__TASK__: Would you copy each line of the data below that has "diffraction"?

__DATASET RECORDS__:
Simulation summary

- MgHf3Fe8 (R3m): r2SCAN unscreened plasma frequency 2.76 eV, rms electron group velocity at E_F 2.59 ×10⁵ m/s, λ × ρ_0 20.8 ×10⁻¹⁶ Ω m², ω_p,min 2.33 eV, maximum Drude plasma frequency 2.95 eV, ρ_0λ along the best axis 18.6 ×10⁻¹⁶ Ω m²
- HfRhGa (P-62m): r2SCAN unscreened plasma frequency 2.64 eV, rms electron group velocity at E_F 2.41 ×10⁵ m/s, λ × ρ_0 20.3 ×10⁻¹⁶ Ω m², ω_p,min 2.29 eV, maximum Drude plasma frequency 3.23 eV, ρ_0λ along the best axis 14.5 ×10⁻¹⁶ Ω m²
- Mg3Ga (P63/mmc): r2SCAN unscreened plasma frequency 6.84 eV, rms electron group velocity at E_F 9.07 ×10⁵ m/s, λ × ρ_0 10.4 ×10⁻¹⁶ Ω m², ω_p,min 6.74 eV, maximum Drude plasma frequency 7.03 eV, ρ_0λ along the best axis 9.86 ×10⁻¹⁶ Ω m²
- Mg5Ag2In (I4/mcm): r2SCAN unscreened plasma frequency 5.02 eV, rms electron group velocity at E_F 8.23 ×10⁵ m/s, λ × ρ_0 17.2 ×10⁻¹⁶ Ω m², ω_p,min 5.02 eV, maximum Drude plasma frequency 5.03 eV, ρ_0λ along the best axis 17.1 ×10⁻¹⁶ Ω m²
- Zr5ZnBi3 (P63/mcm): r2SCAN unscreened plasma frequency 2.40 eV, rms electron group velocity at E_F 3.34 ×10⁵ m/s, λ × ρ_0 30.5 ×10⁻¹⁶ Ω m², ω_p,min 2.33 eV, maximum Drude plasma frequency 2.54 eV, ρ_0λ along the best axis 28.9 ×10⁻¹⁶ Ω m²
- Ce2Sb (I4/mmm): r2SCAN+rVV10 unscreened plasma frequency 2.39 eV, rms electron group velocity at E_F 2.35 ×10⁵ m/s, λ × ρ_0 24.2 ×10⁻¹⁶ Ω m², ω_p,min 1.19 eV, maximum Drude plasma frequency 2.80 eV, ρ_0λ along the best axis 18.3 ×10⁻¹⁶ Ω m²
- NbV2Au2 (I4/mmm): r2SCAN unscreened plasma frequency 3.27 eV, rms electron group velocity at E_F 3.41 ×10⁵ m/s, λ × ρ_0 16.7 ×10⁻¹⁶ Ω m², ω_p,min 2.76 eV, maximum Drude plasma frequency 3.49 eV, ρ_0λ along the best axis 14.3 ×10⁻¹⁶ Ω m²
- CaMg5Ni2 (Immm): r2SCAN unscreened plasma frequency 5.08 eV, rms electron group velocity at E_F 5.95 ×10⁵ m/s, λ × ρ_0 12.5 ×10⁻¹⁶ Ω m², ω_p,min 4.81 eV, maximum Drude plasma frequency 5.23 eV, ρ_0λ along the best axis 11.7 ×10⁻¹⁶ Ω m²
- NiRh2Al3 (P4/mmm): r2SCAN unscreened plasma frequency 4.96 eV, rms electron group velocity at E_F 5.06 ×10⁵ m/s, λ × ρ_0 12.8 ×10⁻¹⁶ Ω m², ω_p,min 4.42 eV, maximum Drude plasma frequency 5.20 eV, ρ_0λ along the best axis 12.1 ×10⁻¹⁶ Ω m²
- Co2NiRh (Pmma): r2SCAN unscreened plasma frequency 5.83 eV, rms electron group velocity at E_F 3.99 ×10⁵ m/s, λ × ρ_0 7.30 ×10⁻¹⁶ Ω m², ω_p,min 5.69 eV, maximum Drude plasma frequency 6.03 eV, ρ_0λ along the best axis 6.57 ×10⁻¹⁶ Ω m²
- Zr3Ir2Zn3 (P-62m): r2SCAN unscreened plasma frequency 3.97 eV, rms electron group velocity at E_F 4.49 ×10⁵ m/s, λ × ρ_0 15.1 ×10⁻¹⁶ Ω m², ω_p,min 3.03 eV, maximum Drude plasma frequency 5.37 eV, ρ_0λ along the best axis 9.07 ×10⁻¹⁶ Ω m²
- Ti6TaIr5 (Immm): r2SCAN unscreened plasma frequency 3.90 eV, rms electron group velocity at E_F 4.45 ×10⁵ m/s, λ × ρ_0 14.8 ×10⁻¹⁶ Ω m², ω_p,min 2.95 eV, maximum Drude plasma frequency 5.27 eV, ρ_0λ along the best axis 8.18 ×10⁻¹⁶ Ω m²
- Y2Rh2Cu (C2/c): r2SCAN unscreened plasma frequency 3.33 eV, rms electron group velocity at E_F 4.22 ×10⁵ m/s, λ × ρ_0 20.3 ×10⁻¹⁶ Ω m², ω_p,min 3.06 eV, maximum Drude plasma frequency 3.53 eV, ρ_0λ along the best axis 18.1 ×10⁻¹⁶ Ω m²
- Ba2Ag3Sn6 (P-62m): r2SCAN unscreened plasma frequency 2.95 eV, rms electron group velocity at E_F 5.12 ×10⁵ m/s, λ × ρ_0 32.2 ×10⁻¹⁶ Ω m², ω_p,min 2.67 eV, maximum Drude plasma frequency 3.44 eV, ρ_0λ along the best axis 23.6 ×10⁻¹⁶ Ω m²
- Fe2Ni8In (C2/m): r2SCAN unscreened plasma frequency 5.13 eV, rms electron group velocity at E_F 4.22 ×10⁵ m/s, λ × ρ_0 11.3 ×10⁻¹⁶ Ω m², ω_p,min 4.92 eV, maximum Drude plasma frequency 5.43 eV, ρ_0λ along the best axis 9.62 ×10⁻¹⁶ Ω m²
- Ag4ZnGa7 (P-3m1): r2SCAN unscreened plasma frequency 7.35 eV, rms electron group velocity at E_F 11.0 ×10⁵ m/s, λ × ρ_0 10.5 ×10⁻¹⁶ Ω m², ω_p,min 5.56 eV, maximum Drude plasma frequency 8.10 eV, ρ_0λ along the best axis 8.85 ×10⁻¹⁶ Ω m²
...
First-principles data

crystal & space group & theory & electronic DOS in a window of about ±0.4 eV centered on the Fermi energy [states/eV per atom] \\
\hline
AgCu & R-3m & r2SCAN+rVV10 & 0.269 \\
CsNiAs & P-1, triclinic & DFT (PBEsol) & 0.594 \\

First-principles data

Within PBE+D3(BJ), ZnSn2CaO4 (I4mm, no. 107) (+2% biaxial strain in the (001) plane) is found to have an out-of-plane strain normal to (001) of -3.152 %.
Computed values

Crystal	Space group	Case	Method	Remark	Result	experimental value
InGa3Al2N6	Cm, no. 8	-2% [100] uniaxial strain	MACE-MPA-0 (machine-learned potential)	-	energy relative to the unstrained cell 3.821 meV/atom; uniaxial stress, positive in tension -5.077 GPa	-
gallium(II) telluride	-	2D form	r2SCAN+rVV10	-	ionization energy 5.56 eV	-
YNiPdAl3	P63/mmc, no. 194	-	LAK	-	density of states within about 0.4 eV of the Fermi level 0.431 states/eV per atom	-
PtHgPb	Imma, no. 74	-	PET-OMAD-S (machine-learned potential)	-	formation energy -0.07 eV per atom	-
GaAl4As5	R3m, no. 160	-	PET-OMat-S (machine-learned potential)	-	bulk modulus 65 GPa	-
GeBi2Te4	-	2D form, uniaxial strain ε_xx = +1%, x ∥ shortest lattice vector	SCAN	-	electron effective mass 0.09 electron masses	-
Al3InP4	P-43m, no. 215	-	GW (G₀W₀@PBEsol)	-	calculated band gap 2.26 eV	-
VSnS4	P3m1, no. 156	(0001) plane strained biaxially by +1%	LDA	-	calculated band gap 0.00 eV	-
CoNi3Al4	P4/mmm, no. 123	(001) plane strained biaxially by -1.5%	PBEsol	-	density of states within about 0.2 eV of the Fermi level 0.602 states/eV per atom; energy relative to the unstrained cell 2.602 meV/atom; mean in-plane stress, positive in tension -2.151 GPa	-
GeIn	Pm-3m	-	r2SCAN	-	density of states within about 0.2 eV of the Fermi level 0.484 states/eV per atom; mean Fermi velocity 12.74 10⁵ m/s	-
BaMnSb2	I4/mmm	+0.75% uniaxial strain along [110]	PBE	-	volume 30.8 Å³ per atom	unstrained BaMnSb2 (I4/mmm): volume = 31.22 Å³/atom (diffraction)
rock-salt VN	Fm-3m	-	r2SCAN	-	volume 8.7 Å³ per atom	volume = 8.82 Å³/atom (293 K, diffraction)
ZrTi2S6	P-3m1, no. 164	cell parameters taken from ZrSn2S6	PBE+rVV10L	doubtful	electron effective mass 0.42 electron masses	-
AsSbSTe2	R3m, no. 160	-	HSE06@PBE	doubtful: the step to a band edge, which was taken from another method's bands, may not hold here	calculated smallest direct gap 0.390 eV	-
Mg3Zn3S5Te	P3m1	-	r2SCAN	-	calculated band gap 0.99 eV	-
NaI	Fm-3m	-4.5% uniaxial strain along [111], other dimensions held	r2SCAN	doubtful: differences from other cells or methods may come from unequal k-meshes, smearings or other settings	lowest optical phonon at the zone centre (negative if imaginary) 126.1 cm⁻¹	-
...
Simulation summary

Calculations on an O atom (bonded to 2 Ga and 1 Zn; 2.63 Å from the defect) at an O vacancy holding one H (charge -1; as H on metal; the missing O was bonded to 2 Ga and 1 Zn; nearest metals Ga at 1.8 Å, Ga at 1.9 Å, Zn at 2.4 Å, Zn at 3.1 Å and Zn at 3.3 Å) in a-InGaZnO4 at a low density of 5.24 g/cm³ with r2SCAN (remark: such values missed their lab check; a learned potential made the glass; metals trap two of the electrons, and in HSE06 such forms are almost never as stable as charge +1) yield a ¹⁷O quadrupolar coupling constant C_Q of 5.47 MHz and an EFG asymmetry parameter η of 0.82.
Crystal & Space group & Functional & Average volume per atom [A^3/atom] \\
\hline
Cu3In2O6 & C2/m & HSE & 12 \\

__RESULT OF THIS EXERCISE__:
BaMnSb2	I4/mmm	+0.75% uniaxial strain along [110]	PBE	-	volume 30.8 Å³ per atom	unstrained BaMnSb2 (I4/mmm): volume = 31.22 Å³/atom (diffraction)
rock-salt VN	Fm-3m	-	r2SCAN	-	volume 8.7 Å³ per atom	volume = 8.82 Å³/atom (293 K, diffraction)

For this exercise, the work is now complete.